Walls play multiple social, political, economic and cultural roles and are linked to the fundamental question of how human beings live together. Globalization and urbanization have created high population density, rapid migration, growing poverty, income inequality and frequent discontent and conflict among heterogeneous populations. The writers in this volume explore how walls are changing in this era, when social “containers” have become porous, proximity has been redefined, circulation has intensified and the state as a way of organizing political life is being questioned. The authors analyze how walls articulate with other social boundaries to address feelings of vulnerability and anxiety and how they embody governmental processes, public and social contestation, fears and notions of identity and alterity.
This book's authors explore walls as the consequence of a changing web of social relationships. Whether walls are physical objects on the landscape or metaphors for difference among specific groups or communities, the writers consider them as heterotopias, powerful sites around which ways of living together are contested and transformed. They also investigate how architectural planning concerning walls may de facto become a means of waging war, as well as how demolishing walls may give way to new ways of imagining security.
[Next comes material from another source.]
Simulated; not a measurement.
{"formula": "Pr2CuO4", "space_group": "Cmce", "property": "magnetic ordering temperature, exchange couplings and magnons", "method": {"name": "r²SCAN linear response, with a classical Monte Carlo", "program": "Our DFT code and UppASD 6.0.2", "known_error": "On insulators it came within a fifth of the measured ordering temperature for 10 of 16 in our first test, but within a quarter for only 3 of 11 in a second, where it gave 0.5 to 5 times the measured one."}, "notes": ["These values belong to the calculated collinear order, which may well not be the real one, and another order would have others.", "The spins are turned slightly, with all the electrons free to relax, and the energy is mapped on E = −Σ J e·e over pairs of unit vectors, so a positive J favours parallel spins.", "The response is on a k-mesh of 162 points, with 152 empty bands and a smearing of 0.05 eV.", "The response leaves out the U with which the crystal was relaxed.", "The Curie–Weiss temperature is much rougher than an ordering temperature, and can have the wrong sign where couplings compete.", "A coupling's neighbours are the number of such pairs that an atom of its first site has, on average.", "With the same couplings, quantum spins S would have mean-field and Curie–Weiss temperatures (S + 1)/S times as large as these classical ones.", "On Cu, r²SCAN's magnons are probably too high, as Sr₂CuO₂Cl₂'s are by over half.", "The remaining notes are on the crystal's structure and ground state.", "A real form can lie above another if it is made at high pressure or temperature. DFT can also misrank two forms, as r²SCAN puts rutile above anatase, and hcp Co above bcc.", "Pr is calculated as trivalent, with its 4f electrons held in the core, so their moment and levels are left out. Its PAW file is pslibrary's, regenerated with an added f projector that was set by agreement with VASP.", "Pr's filled 4f level can really lie above the anions' bands, and narrow the gap greatly.", "In our tests on ten oxides and oxychlorides of divalent Cu, the gap in r²SCAN with a U missed measured ones by 0.4 eV on average, and was from 1.0 too narrow to 0.4 too wide.", "r²SCAN+U can choose the wrong magnetic order, or give one to a crystal that really has none."], "caution": "Some of these results are doubtful; see the notes after them.", "structure": {"cell": {"a": 5.279, "b": 12.957, "c": 5.467}, "sites": [["Pr", "8f", 0, 0.1382, 0.4871], ["Cu", "4a", 0, 0, 0], ["O", "8e", 0.25, 0.4876, 0.25], ["O", "8f", 0, 0.1842, 0.0561]], "relaxed_in": "r²SCAN+U (U = 3 eV on Cu)", "starting_structure": "a calculated one from the Materials Project"}, "values": {"neel_temperature_without_4f_moments_K": 245, "mean_field_temperature_without_4f_moments_K": 455, "curie_weiss_temperature_without_4f_moments_K": -210, "model_keeps_the_order": true, "magnon_bandwidth_meV": 471, "fastest_magnon_speed_km_per_s": 160, "mean_spins_with_what_they_induce_μB": {"Cu": 0.65}, "chief_couplings": [{"pair": "Cu–Cu", "distance_Å": 3.8, "neighbours": 4, "spins": "opposed", "J_meV": -19.4}, {"pair": "Cu–Cu", "distance_Å": 5.28, "neighbours": 2, "spins": "parallel", "J_meV": 7.5}, {"pair": "Cu–Cu", "distance_Å": 5.47, "neighbours": 2, "spins": "parallel", "J_meV": 9.2}, {"pair": "Cu–Cu", "distance_Å": 7.6, "neighbours": 4, "spins": "parallel", "J_meV": -0.8}, {"pair": "Cu–Cu", "distance_Å": 8.38, "neighbours": 4, "spins": "opposed", "J_meV": -1.3}, {"pair": "Cu–Cu", "distance_Å": 8.61, "neighbours": 4, "spins": "opposed", "J_meV": -1.1}]}, "ground_state": {"method": "r²SCAN+U", "program": "our DFT code", "energy_above_hull_meV_per_atom": 24, "magnetic_order_without_4f_moments": "antiferromagnetic"}, "notes_on_the_results": {"notes": ["In this calculation it is an insulator. The 4f spins of Pr are left out, since those electrons are held in the core. So these results are for the other spins alone. In the real crystal the 4f spins couple to those, which can change the order, its temperature and its magnons, most where the other spins' own couplings are weak.", "All of one atom's couplings add up to: Cu +118 meV. In such a sum each counts as positive where it favours this order. The model fades them out between 7 and 14 Å, and each sum is of the faded ones, though the chief couplings are given whole. In the model, parallel spins lie 86 meV per spin above this order, with the structure held.", "This order isn't quite stable in the model, but cooling it in UppASD finds nothing that is lower by a thousandth of its energy.", "In one direction its order has next to no stiffness, since its layers or chains are hardly coupled or since couplings cancel, and a lone layer or chain of such spins never quite orders. So the Monte Carlo's figure is only an estimate: the temperature at which the order spreads across the finite sample that was simulated, or across one of its layers. Whether and where the real crystal orders would depend on its anisotropy and on quantum fluctuations, which are left out.", "The magnons are from linear spin-wave theory without anisotropy. The long waves' speed in the slowest direction couldn't be settled.", "The remaining notes are on the crystal's structure and ground state.", "The crystal lies 24 meV per atom above another structure of this formula, a measured one (COD 1539848) in space group I4/mmm."]}, "run_times": {"this_property": ["Our DFT code, r²SCAN single point (14 atoms, 96 k-points, spin-polarised, light settings): 26 s on 4 vCPUs (AMD EPYC).", "Our DFT code, r²SCAN single point with exchange couplings (14 atoms, 162 k-points, spin-polarised): 3.1 min on 16 vCPUs (AMD EPYC).", "UppASD, classical Heisenberg Monte Carlo temperature scan with the model's ground state and spin waves (2 spins and 122 couplings per cell, supercells of some thousands of spins): 45 s on 16 vCPUs (AMD EPYC).", "Together these used 64 vCPU-minutes."]}}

Dr. Max Stephenson Jr., Professor of Public and International Affairs, joined the Virginia Tech faculty in 1989. He has taught civil society and nonprofit and nongovernmental organization and public policy related courses since. He also serves as the Director of the Virginia Tech Institute for Policy and Governance, university research center. His current research interests include peacebuilding, democratization and development, community change processes, nonprofit and nongovernmental organization governance, international humanitarian relief and disaster risk reduction and arts and cultural development. Professor Stephenson has published widely in a number of leading academic journals.
Laura Zanotti, Associate Professor of Political Science, joined the Virginia Tech faculty in 2006. Her research and teaching include critical political theory as well as international organizations, UN peacekeeping, democratization and the role of NGOs in post-conflict governance. Prior to joining Virginia Tech, Zanotti worked for more than 10 years at the United Nations, she served in peacekeeping missions in Haiti and Croatia (where she was the deputy Head of Mission), she was a Jean Monnet Fellow at The European University Institute.
The Visible Scholarship Initiative is a collaboration between the College of Liberal Arts and Human Sciences and the University Libraries that seeks to make visible the stages of research and creative scholarship in the liberal arts and human sciences. Illustrating how faculty address key questions, employ varied methods, and produce significant results makes it possible to acknowledge and encourage research and creative activities that engage challenging questions and demonstrate sophisticated understanding.